Work instructions: With the line that contains "One point defect" as the final line, return every line from the start of the data below exactly.

++++++++++

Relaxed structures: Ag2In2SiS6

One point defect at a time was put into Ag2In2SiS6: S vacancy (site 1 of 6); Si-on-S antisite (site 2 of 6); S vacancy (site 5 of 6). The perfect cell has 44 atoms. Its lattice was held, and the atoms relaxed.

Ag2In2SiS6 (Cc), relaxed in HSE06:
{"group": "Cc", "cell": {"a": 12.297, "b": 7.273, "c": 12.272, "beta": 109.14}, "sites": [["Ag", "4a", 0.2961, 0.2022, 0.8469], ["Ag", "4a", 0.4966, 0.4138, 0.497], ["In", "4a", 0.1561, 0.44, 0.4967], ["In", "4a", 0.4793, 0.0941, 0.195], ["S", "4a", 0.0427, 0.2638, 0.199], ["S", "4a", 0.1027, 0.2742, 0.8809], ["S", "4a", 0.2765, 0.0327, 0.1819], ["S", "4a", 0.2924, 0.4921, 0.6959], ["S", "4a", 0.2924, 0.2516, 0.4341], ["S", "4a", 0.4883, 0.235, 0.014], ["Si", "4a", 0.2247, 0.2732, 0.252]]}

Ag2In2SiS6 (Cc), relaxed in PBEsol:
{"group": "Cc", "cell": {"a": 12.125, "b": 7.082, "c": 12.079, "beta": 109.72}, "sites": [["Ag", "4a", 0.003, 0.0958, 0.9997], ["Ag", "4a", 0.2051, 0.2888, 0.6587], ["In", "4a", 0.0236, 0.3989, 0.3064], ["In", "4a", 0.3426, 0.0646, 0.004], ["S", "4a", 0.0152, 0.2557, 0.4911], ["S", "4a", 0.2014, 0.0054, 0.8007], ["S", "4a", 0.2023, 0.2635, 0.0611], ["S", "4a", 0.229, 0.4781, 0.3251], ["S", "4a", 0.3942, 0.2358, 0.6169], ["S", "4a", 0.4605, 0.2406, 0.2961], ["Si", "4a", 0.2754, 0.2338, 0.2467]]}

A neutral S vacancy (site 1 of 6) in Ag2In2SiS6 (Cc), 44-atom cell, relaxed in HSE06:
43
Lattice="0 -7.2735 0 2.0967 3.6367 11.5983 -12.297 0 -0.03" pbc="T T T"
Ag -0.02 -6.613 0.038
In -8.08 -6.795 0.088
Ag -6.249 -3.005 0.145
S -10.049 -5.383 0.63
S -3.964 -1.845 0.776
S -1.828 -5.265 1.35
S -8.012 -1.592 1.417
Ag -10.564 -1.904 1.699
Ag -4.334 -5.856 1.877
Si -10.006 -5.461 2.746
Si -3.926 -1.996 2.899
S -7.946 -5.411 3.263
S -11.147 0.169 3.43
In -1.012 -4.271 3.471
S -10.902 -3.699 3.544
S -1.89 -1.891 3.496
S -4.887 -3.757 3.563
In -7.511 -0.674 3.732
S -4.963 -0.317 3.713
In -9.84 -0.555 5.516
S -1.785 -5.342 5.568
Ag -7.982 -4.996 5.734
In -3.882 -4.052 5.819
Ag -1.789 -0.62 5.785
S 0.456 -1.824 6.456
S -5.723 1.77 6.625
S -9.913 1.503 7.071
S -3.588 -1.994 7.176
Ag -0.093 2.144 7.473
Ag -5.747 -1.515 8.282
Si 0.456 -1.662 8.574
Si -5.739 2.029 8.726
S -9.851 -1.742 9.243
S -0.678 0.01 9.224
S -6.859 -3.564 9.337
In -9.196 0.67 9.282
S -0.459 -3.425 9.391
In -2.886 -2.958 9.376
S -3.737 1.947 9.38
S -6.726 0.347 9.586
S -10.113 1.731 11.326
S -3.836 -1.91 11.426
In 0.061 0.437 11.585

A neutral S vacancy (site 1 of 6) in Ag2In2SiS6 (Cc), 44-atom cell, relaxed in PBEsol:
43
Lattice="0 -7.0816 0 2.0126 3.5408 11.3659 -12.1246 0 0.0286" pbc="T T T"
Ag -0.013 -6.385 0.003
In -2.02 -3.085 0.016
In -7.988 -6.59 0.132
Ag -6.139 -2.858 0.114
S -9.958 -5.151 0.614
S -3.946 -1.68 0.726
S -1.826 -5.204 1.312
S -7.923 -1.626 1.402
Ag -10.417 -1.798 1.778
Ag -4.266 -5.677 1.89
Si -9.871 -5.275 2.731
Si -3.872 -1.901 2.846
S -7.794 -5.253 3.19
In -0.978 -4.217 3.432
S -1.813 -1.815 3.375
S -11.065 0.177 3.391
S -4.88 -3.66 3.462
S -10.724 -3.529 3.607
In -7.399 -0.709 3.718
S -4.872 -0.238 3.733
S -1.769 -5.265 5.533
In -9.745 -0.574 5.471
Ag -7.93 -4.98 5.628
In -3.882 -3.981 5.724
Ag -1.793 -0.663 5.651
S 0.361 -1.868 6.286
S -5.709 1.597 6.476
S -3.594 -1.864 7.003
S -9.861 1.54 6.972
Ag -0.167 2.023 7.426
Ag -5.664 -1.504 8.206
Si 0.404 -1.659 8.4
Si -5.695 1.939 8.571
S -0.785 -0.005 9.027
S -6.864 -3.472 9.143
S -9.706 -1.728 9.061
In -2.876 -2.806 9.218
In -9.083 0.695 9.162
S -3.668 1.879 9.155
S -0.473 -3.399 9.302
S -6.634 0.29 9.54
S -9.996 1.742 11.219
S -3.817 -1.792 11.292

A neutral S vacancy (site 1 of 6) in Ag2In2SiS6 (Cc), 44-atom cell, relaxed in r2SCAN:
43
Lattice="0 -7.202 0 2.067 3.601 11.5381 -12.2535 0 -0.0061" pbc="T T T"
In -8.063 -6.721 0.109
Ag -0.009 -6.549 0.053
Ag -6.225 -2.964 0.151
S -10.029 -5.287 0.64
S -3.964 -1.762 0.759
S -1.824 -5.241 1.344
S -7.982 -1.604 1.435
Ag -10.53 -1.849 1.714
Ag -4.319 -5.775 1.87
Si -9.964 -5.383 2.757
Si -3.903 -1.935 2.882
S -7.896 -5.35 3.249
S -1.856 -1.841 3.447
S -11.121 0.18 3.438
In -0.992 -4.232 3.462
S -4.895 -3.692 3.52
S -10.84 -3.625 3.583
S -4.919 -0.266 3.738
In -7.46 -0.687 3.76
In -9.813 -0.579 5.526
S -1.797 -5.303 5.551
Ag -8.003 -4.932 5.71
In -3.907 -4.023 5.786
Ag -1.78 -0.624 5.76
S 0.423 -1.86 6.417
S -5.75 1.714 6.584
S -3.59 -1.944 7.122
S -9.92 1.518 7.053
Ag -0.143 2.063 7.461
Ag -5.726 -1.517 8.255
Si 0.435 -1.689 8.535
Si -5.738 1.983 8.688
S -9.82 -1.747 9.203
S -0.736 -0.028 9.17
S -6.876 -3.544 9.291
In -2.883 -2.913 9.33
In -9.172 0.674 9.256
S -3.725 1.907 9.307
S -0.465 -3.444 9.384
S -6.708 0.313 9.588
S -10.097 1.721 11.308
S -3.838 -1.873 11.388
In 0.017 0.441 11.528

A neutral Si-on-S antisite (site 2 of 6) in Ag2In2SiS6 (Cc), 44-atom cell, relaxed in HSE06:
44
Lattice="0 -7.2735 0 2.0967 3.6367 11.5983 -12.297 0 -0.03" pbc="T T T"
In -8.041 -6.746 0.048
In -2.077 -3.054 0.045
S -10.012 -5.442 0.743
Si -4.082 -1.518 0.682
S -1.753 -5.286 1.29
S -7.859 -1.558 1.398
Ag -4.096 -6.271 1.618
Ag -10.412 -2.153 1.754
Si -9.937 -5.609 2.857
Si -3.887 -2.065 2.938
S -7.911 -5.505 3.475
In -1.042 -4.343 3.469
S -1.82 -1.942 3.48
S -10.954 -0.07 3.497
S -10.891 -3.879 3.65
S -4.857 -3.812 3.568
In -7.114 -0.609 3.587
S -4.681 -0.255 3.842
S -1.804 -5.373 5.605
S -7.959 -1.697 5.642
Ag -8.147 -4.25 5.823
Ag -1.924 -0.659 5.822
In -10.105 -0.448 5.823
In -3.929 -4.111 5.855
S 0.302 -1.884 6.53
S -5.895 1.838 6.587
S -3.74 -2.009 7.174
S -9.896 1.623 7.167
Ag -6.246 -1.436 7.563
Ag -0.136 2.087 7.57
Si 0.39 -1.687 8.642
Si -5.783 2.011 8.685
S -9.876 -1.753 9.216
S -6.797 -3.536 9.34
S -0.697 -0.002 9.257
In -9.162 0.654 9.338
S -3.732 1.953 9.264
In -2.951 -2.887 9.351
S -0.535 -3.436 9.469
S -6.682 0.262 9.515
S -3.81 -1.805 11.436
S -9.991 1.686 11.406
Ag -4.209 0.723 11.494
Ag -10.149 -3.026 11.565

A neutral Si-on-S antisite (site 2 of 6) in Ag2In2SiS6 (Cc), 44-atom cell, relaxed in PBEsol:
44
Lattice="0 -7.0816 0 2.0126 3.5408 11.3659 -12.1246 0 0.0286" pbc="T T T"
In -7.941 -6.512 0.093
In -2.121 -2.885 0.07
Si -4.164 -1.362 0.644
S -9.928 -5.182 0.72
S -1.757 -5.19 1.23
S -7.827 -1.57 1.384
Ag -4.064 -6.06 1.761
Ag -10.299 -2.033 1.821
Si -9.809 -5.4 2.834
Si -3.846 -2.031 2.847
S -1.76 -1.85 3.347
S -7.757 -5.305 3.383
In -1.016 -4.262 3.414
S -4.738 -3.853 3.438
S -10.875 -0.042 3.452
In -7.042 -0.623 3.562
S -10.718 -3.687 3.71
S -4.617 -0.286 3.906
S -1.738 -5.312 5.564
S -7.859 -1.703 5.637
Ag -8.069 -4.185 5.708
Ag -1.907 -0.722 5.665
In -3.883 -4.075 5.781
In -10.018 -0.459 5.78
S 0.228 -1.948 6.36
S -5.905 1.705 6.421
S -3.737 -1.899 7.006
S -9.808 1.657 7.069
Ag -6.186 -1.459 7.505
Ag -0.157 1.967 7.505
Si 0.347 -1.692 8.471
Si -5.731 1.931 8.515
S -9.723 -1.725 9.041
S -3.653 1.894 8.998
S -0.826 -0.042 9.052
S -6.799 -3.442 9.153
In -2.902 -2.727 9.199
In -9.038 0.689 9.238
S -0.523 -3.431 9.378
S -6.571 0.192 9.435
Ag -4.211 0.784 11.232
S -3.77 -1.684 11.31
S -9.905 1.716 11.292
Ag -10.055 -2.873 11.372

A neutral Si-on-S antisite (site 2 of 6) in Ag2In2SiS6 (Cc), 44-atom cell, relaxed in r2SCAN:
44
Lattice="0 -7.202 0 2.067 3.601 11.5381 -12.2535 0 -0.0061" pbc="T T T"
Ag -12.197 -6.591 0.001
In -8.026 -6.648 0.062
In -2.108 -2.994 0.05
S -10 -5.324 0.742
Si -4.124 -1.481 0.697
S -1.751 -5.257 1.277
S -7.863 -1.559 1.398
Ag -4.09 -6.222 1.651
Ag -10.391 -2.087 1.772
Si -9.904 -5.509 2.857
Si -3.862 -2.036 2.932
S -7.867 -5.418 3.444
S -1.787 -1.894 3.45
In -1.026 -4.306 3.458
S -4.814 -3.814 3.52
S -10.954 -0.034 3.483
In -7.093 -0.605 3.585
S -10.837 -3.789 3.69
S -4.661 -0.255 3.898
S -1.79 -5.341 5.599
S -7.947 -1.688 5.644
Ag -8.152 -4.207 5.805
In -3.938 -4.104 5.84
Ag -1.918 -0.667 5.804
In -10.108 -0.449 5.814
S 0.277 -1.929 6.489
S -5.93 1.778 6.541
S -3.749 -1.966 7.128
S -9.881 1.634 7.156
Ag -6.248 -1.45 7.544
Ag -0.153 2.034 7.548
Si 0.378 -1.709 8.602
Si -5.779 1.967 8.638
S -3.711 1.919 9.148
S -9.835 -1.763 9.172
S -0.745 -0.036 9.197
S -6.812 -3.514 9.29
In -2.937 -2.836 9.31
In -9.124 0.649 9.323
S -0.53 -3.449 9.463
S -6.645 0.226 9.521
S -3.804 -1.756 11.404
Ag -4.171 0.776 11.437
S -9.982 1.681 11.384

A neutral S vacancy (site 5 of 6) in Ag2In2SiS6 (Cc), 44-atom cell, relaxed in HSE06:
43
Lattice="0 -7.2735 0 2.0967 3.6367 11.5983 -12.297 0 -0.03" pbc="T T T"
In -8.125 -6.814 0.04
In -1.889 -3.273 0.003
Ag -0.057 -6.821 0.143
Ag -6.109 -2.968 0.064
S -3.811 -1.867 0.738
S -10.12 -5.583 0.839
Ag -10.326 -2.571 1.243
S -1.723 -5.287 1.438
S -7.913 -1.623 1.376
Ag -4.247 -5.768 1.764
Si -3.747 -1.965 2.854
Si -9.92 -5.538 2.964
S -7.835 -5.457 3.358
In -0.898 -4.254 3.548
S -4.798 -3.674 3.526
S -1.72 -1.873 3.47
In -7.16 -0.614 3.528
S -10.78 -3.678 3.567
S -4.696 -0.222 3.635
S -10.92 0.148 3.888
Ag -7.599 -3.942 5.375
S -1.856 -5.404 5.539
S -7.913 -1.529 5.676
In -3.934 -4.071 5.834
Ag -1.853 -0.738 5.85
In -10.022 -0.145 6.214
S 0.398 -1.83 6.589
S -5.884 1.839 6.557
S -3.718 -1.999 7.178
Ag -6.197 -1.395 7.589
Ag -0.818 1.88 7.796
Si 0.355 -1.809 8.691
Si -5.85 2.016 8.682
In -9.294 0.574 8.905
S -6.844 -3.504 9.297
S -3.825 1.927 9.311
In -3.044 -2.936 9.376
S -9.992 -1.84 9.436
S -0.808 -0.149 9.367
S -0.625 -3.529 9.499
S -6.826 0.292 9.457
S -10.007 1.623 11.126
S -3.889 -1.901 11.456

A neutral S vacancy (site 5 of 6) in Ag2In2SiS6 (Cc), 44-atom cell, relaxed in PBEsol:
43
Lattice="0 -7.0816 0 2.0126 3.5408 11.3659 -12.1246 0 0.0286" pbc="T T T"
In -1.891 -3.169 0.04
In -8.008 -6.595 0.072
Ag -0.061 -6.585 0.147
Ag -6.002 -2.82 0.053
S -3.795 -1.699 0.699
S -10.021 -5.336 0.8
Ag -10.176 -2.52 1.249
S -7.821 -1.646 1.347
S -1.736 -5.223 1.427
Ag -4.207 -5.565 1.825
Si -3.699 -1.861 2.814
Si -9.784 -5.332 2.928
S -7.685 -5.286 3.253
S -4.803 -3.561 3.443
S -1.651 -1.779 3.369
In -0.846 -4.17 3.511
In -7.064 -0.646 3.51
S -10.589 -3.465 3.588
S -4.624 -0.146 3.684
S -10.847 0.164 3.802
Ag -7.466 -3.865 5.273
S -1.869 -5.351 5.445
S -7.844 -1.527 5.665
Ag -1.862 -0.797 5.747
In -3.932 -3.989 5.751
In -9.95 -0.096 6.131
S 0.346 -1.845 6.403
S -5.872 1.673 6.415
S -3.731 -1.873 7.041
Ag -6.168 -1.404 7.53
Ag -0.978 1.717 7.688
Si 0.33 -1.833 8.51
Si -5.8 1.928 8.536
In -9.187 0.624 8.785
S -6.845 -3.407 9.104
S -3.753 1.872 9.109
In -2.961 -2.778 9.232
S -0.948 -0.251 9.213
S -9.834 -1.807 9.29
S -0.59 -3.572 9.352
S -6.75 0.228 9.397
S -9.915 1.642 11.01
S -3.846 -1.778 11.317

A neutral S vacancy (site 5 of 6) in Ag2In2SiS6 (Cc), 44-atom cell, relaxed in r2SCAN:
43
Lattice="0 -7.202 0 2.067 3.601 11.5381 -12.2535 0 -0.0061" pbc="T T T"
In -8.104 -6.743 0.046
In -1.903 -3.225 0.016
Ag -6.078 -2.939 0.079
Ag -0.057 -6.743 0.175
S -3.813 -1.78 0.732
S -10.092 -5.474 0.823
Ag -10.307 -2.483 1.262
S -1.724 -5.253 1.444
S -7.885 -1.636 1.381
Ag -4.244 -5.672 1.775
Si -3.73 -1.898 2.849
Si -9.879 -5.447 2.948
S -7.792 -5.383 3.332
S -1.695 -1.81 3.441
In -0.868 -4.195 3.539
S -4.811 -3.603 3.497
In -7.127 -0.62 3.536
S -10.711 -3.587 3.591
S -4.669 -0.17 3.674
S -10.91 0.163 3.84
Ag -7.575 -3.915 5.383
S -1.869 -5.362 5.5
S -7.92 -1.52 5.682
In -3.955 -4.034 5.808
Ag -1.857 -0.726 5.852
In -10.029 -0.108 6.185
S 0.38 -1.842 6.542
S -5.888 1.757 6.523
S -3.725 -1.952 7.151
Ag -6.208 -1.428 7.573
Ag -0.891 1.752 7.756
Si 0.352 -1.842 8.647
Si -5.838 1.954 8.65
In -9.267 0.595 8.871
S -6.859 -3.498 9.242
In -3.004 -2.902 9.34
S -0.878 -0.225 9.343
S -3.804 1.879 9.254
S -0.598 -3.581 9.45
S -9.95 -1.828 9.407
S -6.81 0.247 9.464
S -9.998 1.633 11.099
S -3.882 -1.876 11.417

++++++++++

Result:
Relaxed structures: Ag2In2SiS6

One point defect at a time was put into Ag2In2SiS6: S vacancy (site 1 of 6); Si-on-S antisite (site 2 of 6); S vacancy (site 5 of 6). The perfect cell has 44 atoms. Its lattice was held, and the atoms relaxed.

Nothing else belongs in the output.